» **What is needed**
Find the line containing "## Hf$_2$NbS$_3$Te$_3$ (P3m1)" in the records below. Copy exactly that line and each one after it, ending at the line containing "NiAl(110)/S/NiAl(110) sandwich (CsCl-type", and nothing more.

= = =

crystal	system	theory	remark	result
interstitial H near the interface of amorphous HfO2 on monolayer MoS2	5.4 Å into the amorphous HfO2 from interface 2, bonded to 1 O at charge +1, bonded to 3 Hf at charge -1	r²SCAN+rVV10	one site in one model; one charge is only metastable; the same calculation in HSE06 missed its lab check	transition level above valence band of monolayer MoS2 (+1/-1) 2.64 eV
an S vacancy near the interface of amorphous SiO2 on monolayer MoS2	1.5 Å into the monolayer MoS2 from interface 2, at a site bonded to 3 Mo	HSE06+D3(BJ)	one site in one model; one charge is only metastable; a nearby site is lower; the defect moves or rebonds away from this site; not converged with the cell's size; a broken-symmetry spin state; this method missed its lab check	transition level above valence band of monolayer MoS2 (-1/-2) 2.27 eV; transition level below conduction band of monolayer MoS2 (-1/-2) -0.15 eV; transition level above valence band of amorphous SiO2 (-1/-2) 5.05 eV; transition level below conduction band of amorphous SiO2 (-1/-2) 2.43 eV
twofold-coordinated O with a dangling bond (bonded to two Al) near the a-Al₂O₃/monolayer-MoS₂ interface	z = 1.7 Å into amorphous Al₂O₃, with z = 0 at interface 1	HSE06+D3(BJ)	one site in one model; the glass itself may hold the carrier; this method missed its lab check	transition level above valence band of monolayer MoS2 (0/-1) 0.14 eV
interstitial H near the interface of h-BN on monolayer MoS2	3.6 Å into the h-BN from interface 2, bonded to 1 N at charge +1, bonded to 2 B at charge -1	HISS	one site in one model; a metastable level in HSE06; not converged with the cell's size; the same calculation in HSE06 missed its lab check	transition level above valence band of monolayer MoS2 (0/-1) 2.13 eV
Calculated properties

CuPt-ordered GaP0.5As0.5 in #160 | rSCAN | E_f -0.48 eV atom⁻¹
ordered Cs0.5Rb0.5SrCl3 in #38, -0.5% equibiaxial strain in (001) | DFT-r2SCAN | E_strained − E_unstrained 0.186 meV/atom | average of the two in-plane principal stresses (tension taken as positive) -0.138 GPa
Mg3Ag13 in P4mm, -3% biaxial strain in the (001) plane | revPBE+D3(BJ) (remark: doubtful) | electronic density of states near the Fermi level (within about 0.4 eV) 0.245 states/eV per atom
AgY6Zn in #187 | RPBE | electronic density of states near the Fermi level (within about 0.2 eV) 1.228 states/eV per atom
Al3NiW in #107, 10 GPa | DFT-PBE | electronic density of states near the Fermi level (within about 0.2 eV) 0.609 states/eV per atom
Nb2CGa MAX phase | DFT-PBE | electronic density of states near the Fermi level (within about 0.2 eV) 0.447 states/eV per atom
ordered MgBr1.5Cl0.5, 2D form | DFT-r2SCAN | CBM depth below vacuum 2.77 eV
HfSn2GeSi2N8 in #8, +1.6% [001] uniaxial strain | DFT-PBEsol | largest Hf–ligand distance in the first coordination shell 2.254 Å | average lateral strain -0.309 %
DFT results

- scandium indium nitride (ScInN₂) [P4/mmm]: PBEsol average volume per atom 11.9 A^3/atom
- TiSiC2 [P-4m2], on the lattice of GeSiC2: PBEsol hole effective mass (harmonic mean over directions) 1.167 m_e
- rock-salt BaS [Fm-3m], at 1.5 GPa: LDA average volume per atom 30.2 A^3/atom; vs measured: BaS (Fm-3m) at ambient pressure: volume 32.58 Å³/atom (diffraction)
- HfMoN [P3m1]: r2SCAN density of electronic states g(E) within roughly 0.2 eV on either side of the Fermi level 0.311 states/eV per atom, mean Fermi speed 5.803 10⁵ m/s, modulus of rigidity (Hill average) 127.5 GPa, E_VRH 324.2 GPa, elastic stiffness coefficient c11 433.6 GPa, elastic stiffness coefficient c12 110.6 GPa
- δ-WN [P6̄m2]: AM05 density of electronic states g(E) within roughly 0.2 eV on either side of the Fermi level 0.487 states/eV per atom, mean Fermi speed 7.385 10⁵ m/s
- β-cristobalite SiO₂ [I4̄2d]: PBEsol ΔHf -2.87 eV atom⁻¹; vs measured: SiO2 (alpha quartz, P3121): formation enthalpy -910.94 kJ/mol
- SiC [P3m1], uniaxial strain ∥ [11̄00]: -2%: LDA computed band-gap energy 0.25 eV; vs measured: unstrained SiC (4H): band gap 3.2 eV (approximate value)
- hafnium scandium nitride (HfScN₂) [P4/mmm], superlattice period 1 + 1: PBEsol density of electronic states g(E) within roughly 0.4 eV on either side of the Fermi level 0.207 states/eV per atom, Drude plasma energy ħω_p averaged over directions 6.914 eV, intraband plasma energy for polarisation parallel to the basal plane 6.978 eV, intraband plasma frequency ωp (E ∥ c) 6.785 eV, direction-averaged ρλ 10.31 10⁻¹⁶ Ω m², product of resistivity and electron mean free path in the ab plane 10.15 10⁻¹⁶ Ω m²
- rock-salt LiI, uniaxial strain ∥ [001]: +2%: PBE E(ε) − E(0) 0.885 meV atom⁻¹, stress along the uniaxial loading direction (positive for tension) 0.497 GPa
- tin silicide (SnSi₃) [P3m1]: PET-OMAD-S (machine-learned potential) modulus of rigidity (Hill average) 36.14 GPa, E_VRH 92.46 GPa, elastic stiffness coefficient c11 119.5 GPa, elastic stiffness coefficient c12 47.23 GPa, elastic stiffness coefficient c13 37.60 GPa, elastic stiffness coefficient c33 145.4 GPa
- CsCl-type ScAg, uniaxial strain ∥ [001]: +3%: PBEsol product of resistivity and electron mean free path in the ab plane 10.34 10⁻¹⁶ Ω m², out-of-plane (c-axis) ρλ product 9.262 10⁻¹⁶ Ω m², E(ε) − E(0) 1.402 meV atom⁻¹, stress along the uniaxial loading direction (positive for tension) 1.117 GPa
- vacancy-ordered double perovskite Cs₂SnI₆: PBEsol aggregate compressional wave velocity VP 1.938 km s⁻¹, isotropic aggregate VS 1.043 km s⁻¹, θD from elastic constants 99.04 K
- CrB-type NbB: PBEsol ρ_calc 7.674 g cm⁻³, mean nearest-neighbour (NN) spacing 2.136 Å, cell parameter a 3.278 Å, lattice constant b 8.688 Å, lattice constant c 3.152 Å, mean bond length between the Nb site and its 7 nearest neighbours 2.426 Å; vs measured: density 7.57 g/cm³ (δ, CrB type), a = 3.296, b = 8.722, c = 3.165 Å (polycrystal, 295 K, powder X-ray diffraction, on the paper's own axes)
- ScCu2 [I4/mmm]: r2SCAN density of electronic states g(E) within roughly 0.2 eV on either side of the Fermi level 0.346 states/eV per atom, mean Fermi speed 5.419 10⁵ m/s
- Pt₂GeSi [P4/mmm], in the Ru₂GeSi lattice: PET-OMat-S (machine-learned potential) (remark: without LO-TO splitting) ω_max(Γ) 366 cm⁻¹
- zinc-blende InP [F-43m], at 1.5 GPa: GW (G₀W₀@LDA) computed band-gap energy 1.37 eV; vs measured: InP (sphalerite, F-43m) at ambient pressure: band gap 1.3 eV
- anti-La2O3-type Mg₃Sb₂: SevenNet-l3i5+D3(BJ) (machine-learned potential) ΔHf -0.34 eV atom⁻¹; vs measured: formation enthalpy -0.591 eV/atom
- potassium yttrium selenide (KYSe₂) [R3̄m]: PBE0@PBE computed band-gap energy 3.55 eV
- L12 LaSn₃ [Pm3̄m]: LDA density of electronic states g(E) within roughly 0.4 eV on either side of the Fermi level 0.591 states/eV per atom
- Ti₃BPb [Pm3̄m]: PET-OMAD-S (machine-learned potential) bulk modulus B 123 GPa
- orthorhombic FeSe₂, uniaxial strain ∥ [001]: -2%: LDA (VWN) computed band-gap energy 0.16 eV; vs measured: unstrained FeSe2 (orthorhombic, Pnnm): band gap 1.0 eV
- zircon-type LuVO₄ [I4₁/amd]: LDA ΔHf -3.31 eV atom⁻¹
- hexagonal close-packed Lu, at p = 1.5 GPa: PBEsol elastic stiffness coefficient c13 27.63 GPa, elastic stiffness coefficient c33 111.0 GPa, elastic stiffness coefficient c44 36.48 GPa, ν_VRH 0.224, aggregate compressional wave velocity VP 3.131 km s⁻¹, isotropic aggregate VS 1.867 km s⁻¹; vs measured: Lu (P63/mmc) at ambient pressure: C13 28 GPa (single crystal), C44 26.8 GPa (single crystal), longitudinal speed of sound 2.765 km/s (293 K), transverse speed of sound 1.574 km/s (293 K); Lu (hcp, P63/mmc) at ambient pressure: C33 80.86 GPa (single crystal, 300 K), Poisson's ratio 0.261
- HfSiC2 [P3m1], at 6 GPa: PET-OMAD-S (machine-learned potential) average volume per atom 12.6 A^3/atom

crystal & case & method & remark & result \\
\hline
the aqueous cleavage of the Sb-O bond of Sb(OH)2-OSb(OH)2 (a cluster model of the native oxide of a III-V compound of Sb) by F⁻ & 3 further explicit waters, etchant at 1 mol/L, associative path & ωB97M-V/SMD//B3LYP-D4 & this method missed its lab check; the change with temperature is unreliable & Gibbs energy barrier at 80 °C (largest rise from the reactants or any minimum reached first) 79.2 kJ/mol; log10 of the Eyring rate per bond in s⁻¹ (80 °C, 1 mol/L of etchant) 1.2 \\
wet-chemical oxidation of the Si-H bond in a Si(GeH$_3$)$_2$(OH)-H cluster representing SiGe by aqueous HO$_2$⁻ & multistep oxidation in 1 M etchant with 3 extra explicit solvent waters & ωB97M-V/SMD//B3LYP-D4 & this method missed its lab check; the change with temperature is unreliable; probably too high, as this functional overestimates saddles with a long O-O bond & Gibbs energy barrier at 80 °C (largest rise from the reactants or any minimum reached first) 71.6 kJ/mol; log10 of the Eyring rate per bond in s⁻¹ (80 °C, 1 mol/L of etchant) 2.3 \\
rupture of the Si–N linkage upon H$_2$F$_3$⁻ attack on Si(NH$_2$)$_3$–NHSiH$_3$ (a molecular model of silicon nitride) in aqueous media & 3 added explicit waters, c(etchant) = 1 mol/L, along the associative path & ωB97M-V/SMD//B3LYP-D4 & this method missed its lab check; the change with temperature is unreliable; probably overstates the barrier, as another protonated group would leave first; ωB97M-V's Si-N barriers are far below those from measured etch rates & Gibbs energy barrier at 80 °C (largest rise from the reactants or any minimum reached first) 40.2 kJ/mol; log10 of the Eyring rate per bond in s⁻¹ (80 °C, 1 mol/L of etchant) 6.9 \\
aqueous Si-O scission with F⁻ as the etching species (Si(OH)$_3$-OSiF$_3$ cluster for SiO$_2$) & 3 added explicit waters, c(etchant) = 1 mol/L, along the associative path & ωB97M-V/SMD//B3LYP-D4 & this method missed its lab check; the change with temperature is unreliable & Gibbs energy barrier at 80 °C (largest rise from the reactants or any minimum reached first) 36.6 kJ/mol; log10 of the Eyring rate per bond in s⁻¹ (80 °C, 1 mol/L of etchant) 7.5 \\
aqueous cleavage of the Si-O bond of SiH(SiH3)2-OH (a cluster model of silicon) by HF2⁻ & 3 added explicit waters, c(etchant) = 1 mol/L, along the associative path & ωB97M-V/SMD//B3LYP-D4 & this method missed its lab check; the change with temperature is unreliable & Gibbs energy barrier at 80 °C (largest rise from the reactants or any minimum reached first) 62.1 kJ/mol; log10 of the Eyring rate per bond in s⁻¹ (80 °C, 1 mol/L of etchant) 3.7 \\
H$_3$O⁺-assisted cleavage of the Si-O bond in the HSQ model cluster SiH$_2$(OSiH$_3$)-OSiH$_3$ by aqueous HF & 3 extra explicit H2O, [preassociated etchant] = 1 M, associative mechanism & ωB97M-V/SMD//B3LYP-D4 & this method missed its lab check; the change with temperature is unreliable & Gibbs energy barrier at 80 °C (largest rise from the reactants or any minimum reached first) 76.7 kJ/mol; log10 of the Eyring rate per bond in s⁻¹ (80 °C, 1 mol/L of preassociated etchant) 1.5 \\
HF$_2$⁻-induced splitting of the Zr–N bond in the oxidized zirconium nitride surface model Zr(OH)$_3$-NH$_2$ under aqueous conditions & explicit solvation by 3 further H2O, 1 mol dm⁻³ etchant, mechanism in which the metal first coordinates the new ligand & ωB97M-V/SMD//B3LYP-D4 & this method missed its lab check; the change with temperature is unreliable; the metal has fewer neighbors than in many solids, so may react far more easily than its film; the metal may hold too few waters; ωB97M-V's barriers on metals are below measured ones & Gibbs energy barrier at 80 °C (largest rise from the reactants or any minimum reached first) 44.7 kJ/mol; log10 of the Eyring rate per bond in s⁻¹ (80 °C, 1 mol/L of etchant) 6.3 \\
the aqueous cleavage of the Si-O bond of Si(CH3)(OH)2-OSiH3 (a cluster model of a low-k organosilicate) by water (helped by H2PO4⁻) & 3 further explicit waters, etchant at 1 mol/L, associative path & ωB97M-V/SMD//B3LYP-D4 & this method missed its lab check; the change with temperature is unreliable & Gibbs energy barrier at 80 °C (largest rise from the reactants or any minimum reached first) 92.7 kJ/mol; log10 of the Eyring rate per bond in s⁻¹ (80 °C, 1 mol/L of etchant) -0.8; Gibbs energy barrier at 160 °C (largest rise from the reactants or any minimum reached first) 108.7 kJ/mol; log10 of the Eyring rate per bond in s⁻¹ (160 °C, 1 mol/L of etchant) -0.1 \\
H$_2$O$_2$-mediated cleavage of the Ti–N bond in aqueous solution (O–O bond preserved, oxidised titanium nitride surface modelled as a Ti(OH)$_3$-NH$_2$ cluster) & explicit solvation by 3 further H2O, 1 mol dm⁻³ etchant, mechanism in which the metal first coordinates the new ligand & ωB97M-V/SMD//B3LYP-D4 & this method missed its lab check; the change with temperature is unreliable; the metal has fewer neighbors than in many solids, so may react far more easily than its film; the metal may hold too few waters; ωB97M-V's barriers on metals are below measured ones & Gibbs energy barrier at 80 °C (largest rise from the reactants or any minimum reached first) 52.7 kJ/mol; log10 of the Eyring rate per bond in s⁻¹ (80 °C, 1 mol/L of etchant) 5.1 \\
Si–N bond cleavage in Si(NH$_2$)$_2$(OH)-NHSiH$_3$ (a silicon nitride cluster model) by OH⁻ with N(CH$_3$)$_4$⁺ in aqueous solution & 3 extra explicit H2O, [preassociated etchant] = 1 M, associative mechanism & ωB97M-V/SMD//B3LYP-D4 & this method missed its lab check; the change with temperature is unreliable; ωB97M-V's Si-N barriers are far below those from measured etch rates & Gibbs energy barrier at 80 °C (largest rise from the reactants or any minimum reached first) 66.8 kJ/mol; log10 of the Eyring rate per bond in s⁻¹ (80 °C, 1 mol/L of preassociated etchant) 3.0 \\
aqueous-phase scission of the Si-C linkage by HF in the Si(OH)F$_2$-CH$_3$ cluster representing a low-κ SiCOH dielectric & 3 added explicit waters, c(etchant) = 1 mol/L, along the associative path & ωB97M-V/SMD//B3LYP-D4 & this method missed its lab check; the change with temperature is unreliable & Gibbs energy barrier at 80 °C (largest rise from the reactants or any minimum reached first) 157.2 kJ/mol; log10 of the Eyring rate per bond in s⁻¹ (80 °C, 1 mol/L of etchant) -10.4 \\
aqueous cleavage of the Si-O bond of Si(CH=CH2)(OH)2-OSiH3 (a cluster model of a low-k film or a silane's monolayer) by water & pure water, 3 explicit water molecules added, via the associative pathway & ωB97M-V/SMD//B3LYP-D4 & this method missed its lab check; the change with temperature is unreliable & Gibbs energy barrier at 80 °C (largest rise from the reactants or any minimum reached first) 110.1 kJ/mol; log10 of the Eyring rate per bond in s⁻¹ (80 °C, in pure water) -3.4; Gibbs energy barrier at 160 °C (largest rise from the reactants or any minimum reached first) 126.1 kJ/mol; log10 of the Eyring rate per bond in s⁻¹ (160 °C, in pure water) -2.3 \\
the aqueous oxidation of the Ge-Ge bond of GeH2(GeH3)-GeH3 (a cluster model of germanium) by H2O2 with NH3 & 3 further explicit waters, etchant at 1 mol/L, its parts already together, one-step oxidation & ωB97M-V/SMD//B3LYP-D4 & this method missed its lab check; the change with temperature is unreliable; probably too high, as this functional overestimates saddles with a long O-O bond; ωB97M-V's barriers for Ge and SiGe are far above those from measured etch rates & Gibbs energy barrier at 80 °C (largest rise from the reactants or any minimum reached first) 158.3 kJ/mol; log10 of the Eyring rate per bond in s⁻¹ (80 °C, 1 mol/L of preassociated etchant) -10.5 \\
aqueous cleavage of the Ga-O bond of Ga(OH)2(H2O)-OZn(OH)(H2O)2 (a cluster model of an oxide of In, Ga, Zn or Sn, such as IGZO or ITO) by water & hydrolysis in pure H₂O, 3 explicit waters in addition to the reactants & ωB97M-V/SMD//B3LYP-D4 & this method missed its lab check; the change with temperature is unreliable; the metal has fewer neighbors than in many solids, so may react far more easily than its film; the metal may hold too few waters; ωB97M-V's barriers on metals are below measured ones; forms with a further bridge, which can be much lower, were left out & Gibbs energy barrier at 80 °C (largest rise from the reactants or any minimum reached first) 53.0 kJ/mol; log10 of the Eyring rate per bond in s⁻¹ (80 °C, in pure water) 5.0; Gibbs energy barrier at 160 °C (largest rise from the reactants or any minimum reached first) 68.3 kJ/mol; log10 of the Eyring rate per bond in s⁻¹ (160 °C, in pure water) 4.7 \\
Si–Si bond oxidation by H$_2$O$_2$ in the presence of HF in water (Si(OH)$_3$-SiH$_3$ cluster model of Si) & 3 more explicit waters, c(etchant) = 1 mol/L, etchant preassembled, oxidation in multiple steps & ωB97M-V/SMD//B3LYP-D4 & this method missed its lab check; the change with temperature is unreliable & Gibbs energy barrier at 80 °C (largest rise from the reactants or any minimum reached first) 109.5 kJ/mol; log10 of the Eyring rate per bond in s⁻¹ (80 °C, 1 mol/L of preassociated etchant) -3.3 \\
reaction of the HF$_2$⁻ anion with Si(OSiH$_3$)$_2$F–OSiH$_3$ (model compound for SiO$_2$) that cleaves the Si–O linkage in water & 3 added explicit waters, c(etchant) = 1 mol/L, along the associative path & ωB97M-V/SMD//B3LYP-D4 & this method missed its lab check; the change with temperature is unreliable; B3LYP-D4 and ωB97M-V disagree, so the saddle may be misplaced & Gibbs energy barrier at 80 °C (largest rise from the reactants or any minimum reached first) 56.4 kJ/mol; log10 of the Eyring rate per bond in s⁻¹ (80 °C, 1 mol/L of etchant) 4.5 \\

Compound & Symmetry & Method & Result \\
\hline
orthorhombic tantalum chromium silicide (TaCr2Si6) & No. 21 & r²SCAN & mean Bader basin volume (Ta) 13.2 Å³; mean Bader basin volume (Cr) 10.3 Å³; mean Bader basin volume (Si) 13.4 Å³ \\
monoclinic bismuth zirconium selenide (BiZr2Se6) & No. 12 & r2SCAN+rVV10 & mean Bader basin volume (Zr) 13.4 Å³; mean Bader basin volume (Bi) 22.5 Å³; mean Bader basin volume (Se) 32.1 Å³ \\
[r2SCAN meta-GGA] Hg in R-3m, r2SCAN structure (remark: the lattice has imaginary phonons at 295 K in one or more functionals): Sharvin conductance per unit area through the (0001) plane = 0.687 ×10¹⁵ S/m², Sharvin conductance per unit area through the (10-10) plane = 0.557 ×10¹⁵ S/m², Sharvin conductance per unit area through the (11-20) plane = 0.542 ×10¹⁵ S/m², Sharvin conductance per unit area through the (10-11) plane = 0.584 ×10¹⁵ S/m²
[PBE0-D3(BJ)] the gas-phase reaction WEt6 + NH3 → WEt5(NH2) + C2H6: absolute wavenumber of the transition state's imaginary normal mode = 1391 cm⁻¹, d(N-H) of the breaking bond in the transition state = 1.320 angstrom, d(W-C) of the breaking bond in the transition state = 2.603 angstrom, TS C-H bond distance (bond being made) = 1.384 angstrom, TS W-N bond distance (bond being made) = 2.162 angstrom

## Ag$_3$AlS$_4$ (Amm2)
r2SCAN-L results
theoretical band gap: 0.00 eV

## Fe$_5$Ni$_6$Ge (Immm)
PBEsol results
formation energy: -0.11 eV/atom

## SrTl2As2 (R-3m)
LDA results
formation energy: -0.47 eV/atom

## Ta2MnCuPt12 (I4/mmm), +0.5% biaxial strain in the (001) plane
PBEsol+DMFT results
largest lasting moment of a d shell in the paramagnet: 4.068 μB
largest instantaneous moment of a d shell: 4.151 μB

## HfGeO4 (Cmmm)
HSE06 results
volume: 10.8 Å³/atom
observed: HfGeO4 (I41/a): volume = 10.34 Å³/atom (diffraction)

## Li$_3$MgRe$_2$Pd$_{18}$ (I4mm)
r²SCAN results
formation energy: -0.14 eV/atom

## SrAg$_3$Ga$_2$ (P6/mmm)
PET-OMat-S (machine-learned potential) results
remark: without LO-TO splitting
highest zone-center phonon frequency: 173 cm-1

## MgZn3O4 (Pmc21), +1.5% shear strain between [010] and [001]
r2SCAN+D4 results
hole mass (harmonic mean over directions): 0.881 m_e
energy relative to the unstrained cell: 0.366 meV/atom
shear stress: 0.653 GPa

## Hf$_2$Ga$_3$ (Cmcm)
SevenNet-0 (machine-learned potential) results
volume: 18.2 Å³/atom
observed: Hf2Ga3 (Fdd2): volume = 17.53 Å³/atom (diffraction)

## Hf$_2$NbS$_3$Te$_3$ (P3m1)
PBEsol+DMFT results
largest lasting moment of a d shell in the paramagnet: 0.323 μB
largest instantaneous moment of a d shell: 1.754 μB
mass enhancement of the quasiparticles: 1.153

## NbNi4Co (F-43m)
HSE06 results
remark: doubtful
formation energy: -0.16 eV/atom

## TiMoGe$_2$Si$_2$ (F222)
r²SCAN results
formation energy: -0.30 eV/atom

Computed values

the L12 Al3Sc(111) / 8.1 S atoms per nm² / L12 Al3Sc(111) junction, listed from the bottom up, close-packed rows parallel, the two leads aligned by r²SCAN (remark: an idealized interface) => mean Bader charge of the interlayer's S atoms -1.63 e, shortest S-Al distance 2.33 Å, shortest S-Sc distance 2.54 Å
NiAl(110)/S/NiAl(110) sandwich (CsCl-type NiAl, 6.9 S atoms per nm²), stacking from bottom to top, close-packed rows parallel by r²SCAN (remark: an idealized interface) => mean Bader charge of the interlayer's S atoms -1.24 e, shortest S-Al distance 2.34 Å, shortest S-Ni distance 2.20 Å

Compound	Symmetry	System	Method	Remark	Defect formation enthalpy with the Fermi energy at midgap [eV]	Defect charge state q (E_F at midgap) [e]
zinc-blende AlAs	F-43m	Zr on Al's site, with the pure elements as reservoirs	rev-vdW-DF2 with HSE06 band edges	not checked against measurements	0.94	1
tetragonal BTO	-	Ru on the Ba site (Ru_Ba), with the pure elements as reservoirs	r2SCAN with HSE06 band edges	the perfect host is probably unstable at 0 K; not checked against measurements	6.89	2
Calculated properties

Task: estimate the B2GP-PLYP-D3(BJ)//ωB97X-D3(BJ) result for the gas-phase dissociation Al(NMe2)2 → Al(NMe2) + NMe2 (remark: not checked against measurements).
Answer: bond dissociation energy (BDE) at 0 K 2.01 eV

Task: estimate the PBE0-D3(BJ)//ωB97X-D3(BJ) result for the gas-phase dissociation Ni(CO)3(thf) → Ni(CO)3 + THF (thf: tetrahydrofuran) (remark: not checked against measurements).
Answer: bond dissociation energy (BDE) at 0 K 0.38 eV

Q: What does r2SCAN-D4//ωB97X-D3(BJ) give for the reaction SnCl3(OAc)(g) → SnCl3(g) + OAc(g) (remark: not checked against measurements)?
A: The bond dissociation energy (BDE) at 0 K is 3.25 eV.

Task: estimate the r2SCAN-D4//ωB97X-D3(BJ) result for the reaction Bi(SH)2(g) → Bi(SH)(g) + SH(g) (remark: not checked against measurements).
Answer: bond dissociation energy (BDE) at 0 K 1.99 eV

= = =

» **Reply to the exercise**
## Hf$_2$NbS$_3$Te$_3$ (P3m1)
PBEsol+DMFT results
largest lasting moment of a d shell in the paramagnet: 0.323 μB
largest instantaneous moment of a d shell: 1.754 μB
mass enhancement of the quasiparticles: 1.153

## NbNi4Co (F-43m)
HSE06 results
remark: doubtful
formation energy: -0.16 eV/atom

## TiMoGe$_2$Si$_2$ (F222)
r²SCAN results
formation energy: -0.30 eV/atom

Computed values

the L12 Al3Sc(111) / 8.1 S atoms per nm² / L12 Al3Sc(111) junction, listed from the bottom up, close-packed rows parallel, the two leads aligned by r²SCAN (remark: an idealized interface) => mean Bader charge of the interlayer's S atoms -1.63 e, shortest S-Al distance 2.33 Å, shortest S-Sc distance 2.54 Å
NiAl(110)/S/NiAl(110) sandwich (CsCl-type NiAl, 6.9 S atoms per nm²), stacking from bottom to top, close-packed rows parallel by r²SCAN (remark: an idealized interface) => mean Bader charge of the interlayer's S atoms -1.24 e, shortest S-Al distance 2.34 Å, shortest S-Ni distance 2.20 Å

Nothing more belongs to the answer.